FRANKFURT: After raising interest rates for the first time in over a decade at their last meeting, European Central Bank (ECB) policymakers are poised to deliver another record hike on Thursday in a show of determination to tame soaring inflation.
Steep increases in energy prices in the wake of Russia's invasion of Ukraine on February 24 have heaped pressure on households and sent the pace of consumer price rises to new highs.
Eurozone inflation hit 9.1 percent in August, a record in the history of the single currency and well above the ECB's 2-percent rate target.
The "only question" for the central bank's meeting was "whether it would be a 50- or 75-basis-point hike," said Carsten Brzeski, head of macro at the ING bank.
Speaking at the annual symposium of central bankers and finance chiefs at Jackson Hole, Wyoming at the end of August, ECB board member Isabel Schnabel said her bank needed to show "determination" to tame price rises.
delivered to your inbox
Under this approach, the ECB would respond "more forcefully to the current bout of inflation, even at the risk of lower growth and higher unemployment," she said.
The ECB's 25-member governing council surprised with a 50-basis-point hike at its last meeting in July, bringing an end to eight years of negative interest rates in one fell swoop.
In her speech at Jackson Hole, Schnabel stressed the need for the people to "trust" that the ECB would restore their purchasing power.
The Frankfurt, Germany-based institution is already playing catch up with its American and British counterparts that started raising rates harder and faster in response to inflation.
So-called forward guidance issued by the ECB, which limited its scope for action, has been ditched.

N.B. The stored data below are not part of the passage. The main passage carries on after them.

      direct lattice vectors                 reciprocal lattice vectors
     3.176164035  0.006802641 -0.001595654     0.314936457 -0.039412672  0.013622127
     1.560500878 12.460300068 -0.026787269    -0.000185910  0.080217829 -0.028068852
     0.007591160  4.957943844 14.169232214     0.000035115  0.000147215  0.070523923
  length of vectors
     3.176171720 12.557665321 15.011609052     0.317685210  0.084987029  0.070524086

VASP's OUTCAR for polymorph S2103, relaxed in r2SCAN+rVV10
  FREE ENERGIE OF THE ION-ELECTRON SYSTEM (eV)
  ---------------------------------------------------
  free  energy   TOTEN  =      -429.94023690 eV
  energy  without entropy=     -429.90098504  energy(sigma->0) =     -429.92061097
  in kB      -6.10066    -1.52016    -2.84834     0.18957    -0.26437    -0.03742
  external pressure =       -3.49 kB  Pullay stress =        0.00 kB
 VOLUME and BASIS-vectors are now :
 -----------------------------------------------------------------------------
  energy-cutoff  :      600.00
  volume of cell :      554.36
      direct lattice vectors                 reciprocal lattice vectors
     3.182085150 -0.000373510  0.000838724     0.314251292 -0.038704201  0.013321042
     1.521177209 12.351514519  0.001771061     0.000017031  0.080963729 -0.028558783
     0.014870068  4.975346311 14.105042424    -0.000018688 -0.000007865  0.070899426
  length of vectors
     3.182085282 12.444834035 14.956821648     0.316905885  0.085852954  0.070899429

VASP's OUTCAR for MnN, relaxed in r2SCAN+D3(BJ)
  FREE ENERGIE OF THE ION-ELECTRON SYSTEM (eV)
  ---------------------------------------------------
  free  energy   TOTEN  =       -26.96078971 eV
  energy  without entropy=      -26.95620331  energy(sigma->0) =      -26.95849651
 Edisp (eV)   -0.23687
  in kB     -22.45403   -22.45403   -22.45403     0.00000    -0.00000    -0.00000
  external pressure =      -22.45 kB  Pullay stress =        0.00 kB
 VOLUME and BASIS-vectors are now :
 -----------------------------------------------------------------------------
  energy-cutoff  :      600.00
  volume of cell :       18.30
      direct lattice vectors                 reciprocal lattice vectors
     0.000000000  2.091559409  2.091559409    -0.239056083  0.239056083  0.239056083
     2.091559409  0.000000000  2.091559409     0.239056083 -0.239056083  0.239056083
     2.091559409  2.091559409  0.000000000     0.239056083  0.239056083 -0.239056083
  length of vectors
     2.957911682  2.957911682  2.957911682     0.414057282  0.414057282  0.414057282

Policymakers would now take their decisions "meeting by meeting," the ECB President Christine Lagarde announced in July.
With that, the door has been opened for the central bank to follow in the footsteps of the Federal Reserve and raise rates by 75 basis points.

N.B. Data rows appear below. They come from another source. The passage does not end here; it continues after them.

S53, an ordered state, has 40 atoms in the cell that was calculated.
Its relaxation, from the learned potential's structure, with the volume in Å³/atom, the pressure in GPa, the largest force in eV/Å and the energy in meV/atom above the last step's:
30.362 +0.89 0.171 +33.98
30.973 +0.18 0.177 +32.95
31.149 -0.08 0.193 +30.27
30.862 +0.12 0.138 +29.19
30.963 +0.06 0.010 +28.79
30.963 -0.03 0.113 +3.12
30.347 +0.58 0.109 +3.90
30.894 -0.01 0.050 +0.47
30.786 +0.06 0.010 +0.01
30.823 +0.10 0.004 0.00
31.400 -0.53 0.097 +1.74
30.868 -0.01 0.008 0.00
Relaxed:
P2/m; a 16.730, b 4.034, c 19.196, α 90.0, β 107.6, γ 90.0
Cs 2m 0.377 0.000 0.970
Cs 2n 0.275 0.500 0.562
Cs 1f 0.000 0.500 0.500
Cs 1g 0.500 0.000 0.500
Cs 2m 0.900 0.000 0.074
Al 2n 0.119 0.500 0.712
Al 2m 0.747 0.000 0.652
Al 2m 0.743 0.000 0.228
Al 2n 0.357 0.500 0.152
Sn 2m 0.191 0.000 0.202
Sn 2n 0.952 0.500 0.702
Sn 2n 0.579 0.500 0.701
Sn 2m 0.573 0.000 0.211
As 2n 0.663 0.500 0.605
As 2m 0.848 0.000 0.351
As 2m 0.876 0.000 0.616
As 2n 0.918 0.500 0.832
As 2m 0.272 0.000 0.103
As 2n 0.223 0.500 0.835
As 2n 0.495 0.500 0.126
As 2m 0.532 0.000 0.334
Cs has 5 to 8 As at 3.39–4.12 Å; Al has 3 As at 2.45–2.50 Å; Sn has 3 As at 2.64–2.71 Å.
By those neighbours, the Cs polyhedra share corners, edges and faces with one another and form chains and sheets; the Al polyhedra share corners and edges with one another and form chains; the Sn polyhedra share corners with one another and form chains. All the bonds between cations and anions together form a three-dimensional network.

S53, relaxed in DFT, seen along b (left) and along a (right), with its conventional cell outlined. The bonds of Cs are left out.

Volume 30.87 Å³/atom. Energy +9.0 meV/atom above DFT's lowest, where the learned potential had +7.9 above its own lowest of these.
On the final k-mesh, 6×2×2, the largest force is 0.007 eV/Å.
The gap is 1.08 eV, and the smallest direct one 1.13 eV.
The valence top lies at k = (0.000, 0.000, 0.500) in the calculated cell's axes, and is, by the weights at the k-mesh's own edge, 67% As p, 20% Sn p and 3% Al p. Its inverse masses along x, y and z are 4.35, 0.79 and 0.62 per electron mass.
The conduction bottom lies at k = (0.000, 0.000, 0.000) in the calculated cell's axes, and is, by the weights at the k-mesh's own edge, 26% As s, 26% Sn p, 8% As p, 6% Sn s and 6% Cs d. Its inverse masses along x, y and z are 4.25, 5.89 and 1.27 per electron mass.
The relaxation and the bands in r²SCAN+rVV10 took 10641 s on 60 CPU cores (AMD EPYC).
In our DFT code, on that code's own k-mesh, r²SCAN without rVV10 gives a gap of 1.17 eV and the hybrid with 12.5% exact exchange 1.68 eV. That share is 1/ε∞, with ε∞ = 8.02 from r²SCAN's linear response for F1-1, since this one's own ε∞ wasn't calculated. Adding the shift gives 1.60 eV.
The density of states per eV and atom, smeared by 0.1 eV, against the energy in eV from the valence top. An orbital's share counts only what lies in the atoms' spheres. Energies with no states are left out. Columns: total, Al s, As p, Sn s, Sn p, Cs d.
-7.6: 0.03 0.00 0.00 0.01 0.00 0.00
-7.4: 0.36 0.01 0.03 0.11 0.00 0.00
-7.2: 0.50 0.01 0.05 0.15 0.00 0.00
-7.0: 0.22 0.01 0.02 0.06 0.00 0.00
-6.8: 0.16 0.00 0.01 0.04 0.00 0.00
-6.6: 0.22 0.00 0.02 0.06 0.00 0.00
-6.4: 0.14 0.00 0.01 0.03 0.00 0.00
-6.2: 0.17 0.00 0.01 0.04 0.00 0.00
-6.0: 0.16 0.00 0.01 0.04 0.00 0.00
-5.8: 0.05 0.00 0.00 0.01 0.00 0.00
-5.6: 0.02 0.00 0.00 0.00 0.00 0.00
-5.4: 0.19 0.03 0.05 0.00 0.01 0.00
-5.2: 0.20 0.03 0.05 0.00 0.01 0.00
-5.0: 0.30 0.04 0.07 0.01 0.01 0.00
-4.8: 0.42 0.05 0.10 0.01 0.02 0.00
-4.6: 0.13 0.02 0.03 0.00 0.01 0.00
-4.4: 0.19 0.02 0.04 0.00 0.01 0.00
-4.2: 0.26 0.03 0.06 0.00 0.01 0.00
-4.0: 0.23 0.02 0.06 0.00 0.02 0.00
-3.8: 0.22 0.01 0.06 0.00 0.02 0.00
-3.6: 0.29 0.01 0.08 0.00 0.04 0.00
-3.4: 0.18 0.00 0.05 0.00 0.02 0.00
-3.2: 0.47 0.00 0.14 0.00 0.05 0.00
-3.0: 0.72 0.01 0.21 0.01 0.09 0.00
-2.8: 0.43 0.00 0.13 0.00 0.05 0.00
-2.6: 0.64 0.01 0.21 0.00 0.06 0.00
-2.4: 0.75 0.01 0.26 0.00 0.07 0.00
-2.2: 0.62 0.00 0.23 0.00 0.05 0.00
-2.0: 0.69 0.00 0.26 0.00 0.05 0.00
-1.8: 0.79 0.00 0.31 0.00 0.07 0.01
-1.6: 0.92 0.00 0.37 0.00 0.07 0.01
-1.4: 0.83 0.00 0.33 0.01 0.05 0.01
-1.2: 0.65 0.00 0.26 0.00 0.04 0.00
-1.0: 0.55 0.00 0.23 0.00 0.04 0.00
-0.8: 0.50 0.00 0.19 0.01 0.06 0.00
-0.6: 0.35 0.00 0.14 0.00 0.03 0.00
-0.4: 0.25 0.00 0.09 0.00 0.03 0.00
-0.2: 0.17 0.00 0.06 0.00 0.02 0.00
0.0: 0.04 0.00 0.01 0.00 0.00 0.00
1.0: 0.01 0.00 0.00 0.00 0.00 0.00
1.2: 0.03 0.00 0.00 0.00 0.00 0.00
1.4: 0.13 0.00 0.01 0.01 0.01 0.00
1.6: 0.33 0.01 0.04 0.01 0.03 0.01
1.8: 0.53 0.01 0.06 0.02 0.04 0.02
2.0: 0.61 0.01 0.08 0.03 0.04 0.02
2.2: 0.68 0.01 0.09 0.03 0.05 0.03
2.4: 0.59 0.01 0.08 0.02 0.04 0.03
2.6: 0.61 0.01 0.08 0.02 0.04 0.03
2.8: 0.67 0.02 0.08 0.02 0.04 0.04
3.0: 0.60 0.01 0.05 0.01 0.04 0.05
3.2: 0.85 0.02 0.07 0.01 0.05 0.08
3.4: 0.89 0.02 0.07 0.01 0.07 0.09
3.6: 0.85 0.02 0.07 0.01 0.07 0.09
3.8: 0.78 0.02 0.07 0.01 0.06 0.08
4.0: 0.78 0.02 0.07 0.00 0.06 0.08
4.2: 0.75 0.02 0.06 0.00 0.06 0.08

Density of states of S53, smeared by 0.1 eV. The gap on the k-mesh is 1.08 eV. The valence top has most weight on As p, and the conduction bottom on As s. No bands along a path were calculated for this cell of 40 atoms.

S57, an ordered state, has 60 atoms in the cell that was calculated.
Relaxed:
Pm; a 13.727, b 4.060, c 33.167, α 90.0, β 97.2, γ 90.0
Cs 1a 0.903 0.000 0.802
Cs 1b 0.162 0.500 0.864
Cs 1a 0.355 0.000 0.955
Cs 1b 0.641 0.500 0.724
Cs 1a 0.873 0.000 0.476
Cs 1b 0.171 0.500 0.530
Cs 1a 0.448 0.000 0.620
Cs 1b 0.594 0.500 0.386
Cs 1a 0.823 0.000 0.136
Cs 1b 0.120 0.500 0.193
Cs 1a 0.401 0.000 0.285
Cs 1b 0.550 0.500 0.054
Al 1a 0.474 0.000 0.835
Al 1b 0.585 0.500 0.924
Al 1a 0.880 0.000 0.674
Al 1b 0.122 0.500 0.994
Al 1b 0.602 0.500 0.517
Al 1a 0.441 0.000 0.488
Al 1a 0.834 0.000 0.342
Al 1b 0.213 0.500 0.666
Al 1b 0.552 0.500 0.184
Al 1a 0.392 0.000 0.155
Al 1a 0.781 0.000 0.997
Al 1b 0.161 0.500 0.328
Sn 1b 0.096 0.500 0.725
Sn 1a 0.906 0.000 0.938
Sn 1b 0.701 0.500 0.866
Sn 1a 0.348 0.000 0.761
Sn 1b 0.051 0.500 0.389
Sn 1a 0.995 0.000 0.615
Sn 1b 0.741 0.500 0.584
Sn 1a 0.302 0.000 0.420
Sn 1b 0.003 0.500 0.052
Sn 1a 0.943 0.000 0.280
Sn 1b 0.692 0.500 0.251
Sn 1a 0.254 0.000 0.087
As 1b 0.902 0.500 0.716
As 1a 0.100 0.000 0.951
As 1a 0.646 0.000 0.815
As 1b 0.432 0.500 0.874
As 1a 0.609 0.000 0.967
As 1b 0.372 0.500 0.710
As 1b 0.895 0.500 0.886
As 1a 0.156 0.000 0.774
As 1b 0.857 0.500 0.385
As 1a 0.190 0.000 0.622
As 1a 0.615 0.000 0.475
As 1b 0.428 0.500 0.531
As 1a 0.716 0.000 0.635
As 1b 0.323 0.500 0.370
As 1b 0.930 0.500 0.567
As 1a 0.115 0.000 0.438
As 1b 0.809 0.500 0.041
As 1a 0.138 0.000 0.284
As 1a 0.567 0.000 0.143
As 1b 0.378 0.500 0.197
As 1a 0.671 0.000 0.301
As 1b 0.281 0.500 0.038
As 1b 0.878 0.500 0.231
As 1a 0.063 0.000 0.101
Cs has 6 As at 3.45–3.85 Å; Al has 3 As at 2.45–2.53 Å; Sn has 3 As at 2.64–2.73 Å.
By those neighbours, the Cs polyhedra share edges with one another and form sheets; the Al polyhedra share corners and edges with one another and form chains; the Sn polyhedra share corners with one another and form chains. All the bonds between cations and anions together form a three-dimensional network.
Volume 30.57 Å³/atom. Energy +11.6 meV/atom above DFT's lowest, where the learned potential had +8.6 above its own lowest of these.
On the final k-mesh, 6×2×1, the largest force is 0.027 eV/Å.
The gap is 1.22 eV, and direct.
The valence top lies at k = (0.000, 0.500, 0.000) in the calculated cell's axes, and is, by the weights at the k-mesh's own edge, 65% As p, 20% Sn p, 4% Sn s and 3% Al p. Its inverse masses along x, y and z are 2.21, 0.85 and -1.60 per electron mass.
The conduction bottom lies at k = (0.000, 0.500, 0.000) in the calculated cell's axes, and is, by the weights at the k-mesh's own edge, 28% As s, 27% Sn p, 13% As p, 10% Sn s and 5% Al s. Its inverse masses along x, y and z are -1.61, 5.21 and -4.80 per electron mass.
The relaxation and the bands in r²SCAN+rVV10 took 20711 s on 60 CPU cores (Intel(R) Xeon(R) Processor).
In our DFT code, on that code's own k-mesh, r²SCAN without rVV10 gives a gap of 1.26 eV and the hybrid with 12.5% exact exchange 1.75 eV. That share is 1/ε∞, with ε∞ = 8.02 from r²SCAN's linear response for F1-1, since this one's own ε∞ wasn't calculated. Adding the shift gives 1.71 eV.

S58, an ordered state, has 60 atoms in the cell that was calculated.
Relaxed:
Pm; a 11.130, b 4.061, c 40.819, α 90.0, β 97.1, γ 90.0
Cs 1b 0.903 0.500 0.121
Cs 1a 0.076 0.000 0.211
Cs 1b 0.354 0.500 0.304
Cs 1a 0.623 0.000 0.028
Cs 1b 0.985 0.500 0.457
Cs 1a 0.148 0.000 0.550
Cs 1b 0.402 0.500 0.629
Cs 1a 0.698 0.000 0.364
Cs 1b 0.835 0.500 0.791
Cs 1a 0.012 0.000 0.878
Cs 1b 0.278 0.500 0.967
Cs 1a 0.681 0.000 0.699
Al 1a 0.008 0.000 0.025
Al 1b 0.965 0.500 0.308
Al 1b 0.504 0.500 0.110
Al 1a 0.472 0.000 0.221
Al 1b 0.021 0.500 0.654
Al 1b 0.586 0.500 0.445
Al 1a 0.547 0.000 0.555
Al 1a 0.339 0.000 0.406
Al 1a 0.058 0.000 0.734
Al 1b 0.892 0.500 0.974
Al 1b 0.447 0.500 0.773
Al 1a 0.405 0.000 0.884
Sn 1a 0.650 0.000 0.182
Sn 1b 0.326 0.500 0.149
Sn 1a 0.226 0.000 0.065
Sn 1b 0.749 0.500 0.267
Sn 1a 0.121 0.000 0.364
Sn 1a 0.730 0.000 0.518
Sn 1b 0.403 0.500 0.482
Sn 1b 0.822 0.500 0.604
Sn 1a 0.592 0.000 0.849
Sn 1b 0.250 0.500 0.807
Sn 1a 0.257 0.000 0.704
Sn 1b 0.675 0.500 0.933
As 1a 0.633 0.000 0.117
As 1b 0.343 0.500 0.215
As 1b 0.891 0.500 0.035
As 1a 0.083 0.000 0.297
As 1b 0.375 0.500 0.057
As 1a 0.601 0.000 0.275
As 1a 0.180 0.000 0.129
As 1b 0.796 0.500 0.203
As 1a 0.716 0.000 0.453
As 1b 0.417 0.500 0.547
As 1b 0.967 0.500 0.369
As 1a 0.141 0.000 0.642
As 1b 0.452 0.500 0.392
As 1a 0.668 0.000 0.610
As 1a 0.259 0.000 0.460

Following August's red-hot inflation numbers, the influential head of Germany's central bank, Joachim Nagel, said the ECB needed a "strong rise in interest rates in September."
"Further interest rate steps are to be expected in the following months," the Bundesbank president predicted.
But ECB chief economist Philip Lane has counselled colleagues to follow a "steady pace" of interest rate increases.
Hiking at a rate that was "neither too slow nor too fast" was important due to the "high uncertainty" around the economy and the future path of inflation.
Alongside its policy decisions, the ECB will also share an updated set of economic forecasts for the eurozone.
In its last estimates, published in June, the ECB expected inflation to sit at 6.8 percent in 2022 before falling to 3.5 percent next year, while growth would slow from 2.8 percent this year to 2.1 percent in 2023.